Imagine if you never really met your earthly parents? Let's say you pick up the phone and call them on a regular basis, but after they say hello, you just babbled on about yourself and then hung up. That would be a pretty shallow and unfulfilling relationship. You would never really know who they were. It's a self-centered way of thinking. What you would really want to know is that they loved and cared for you deeply. You would want to know they were there for you no matter what.

That is what God wants us to know about Him as well. We have a loving and caring Father. He is always there for us and wants us to know it. Through His word He teaches us, shows His love for us, and even corrects us if we pay attention. We can never get enough Bible study and it must be budgeted into our daily schedules.

Budgeting finances for things that matter

Less than 40% of households budget their money and it is credited as the reason for many money woes. As we budget our cell phone, house payment, and other necessary bills, we must not forget to budget for God. God tells us to tithe (Leviticus 27:30; Proverbs 3:9). God has given us all we have in life and all He asks in return are the tithes that belong to Him. Most people spend more than that on one or two family outings in a month. God asks this of us, but blesses us for doing so (Proverbs 3:9-10; Proverbs 28:27). We tend to spend more than we have in this society and it is to our detriment. God tells us that not tithing is stealing from Him (Malachi 3:8). It is also important to put away a little bit for savings. Even $5.00 to $10.00 a paycheck can really add up.

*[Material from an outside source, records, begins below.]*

C4H12CdI2N4O4 in Fdd2 by MACE-MPA-0+D3(BJ) (machine-learned potential) => volume 13 Å³ per atom
Al2CuGeO5 in P3m1 by PBEsol+DMFT => largest lasting moment of a d shell in the paramagnet 0.006 μB, largest instantaneous moment of a d shell 0.195 μB, mass enhancement of the quasiparticles 1.000
HgAuSc₄C₂ in P-6m2 by WC (remark: doubtful: it includes the strain energy of another functional's geometry) => formation energy -0.6 eV per atom
Mn6NiBi2 in P-62m, -1% biaxial strain in the (10-10) plane by optB88-vdW (remark: doubtful) => spin polarisation near the Fermi level 30.58 %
alpha-quartz silicon dioxide in P3_221, no. 154, vacancy-P pair (V_O–P_Si), charge +1, atom: O with 1 P at 1.56 Å and 1 Si at 1.69 Å, 1.6 Å from the defect
functional: r²SCAN ΔSCF
remark: such values missed their lab check
O 1s core-electron binding energy shift (ΔCEBE) relative to the pristine lattice: 1.96 eV
initial-state O 1s binding-energy shift with respect to the pristine crystal: 2.27 eV
core-hole screening component of the oxygen 1s XPS chemical shift vs. the defect-free crystal: -0.31 eV

gaseous NI2⁻, triplet, in loosely held pieces, anion of: nitrogen diiodide
functional: ωB97X-D3(BJ)
Hirshfeld partial charge on nitrogen: -0.29 e
Hirshfeld q_min(I): -0.76 e
Hirshfeld charge of the most positive iodine atom: 0.05 e
Hirshfeld spin on N: 1.64
minimum I atomic spin population (Hirshfeld): 0.00
max. Hirshfeld spin on any one I atom: 0.36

We always think we can go it alone, that we don't need anything to guide or assist us. As I did when my husband brought up using a budget, we fight the idea of doing things differently and let pride get in our way. We do not want to admit there is a problem. If we take the time to lay it out in front of us though, we often become aware of where we are lacking. We may, for the first time, be able to see the need to rearrange our time and finances in a way that can literally change our lives. That is why budgeting should be a part of every Christian's life.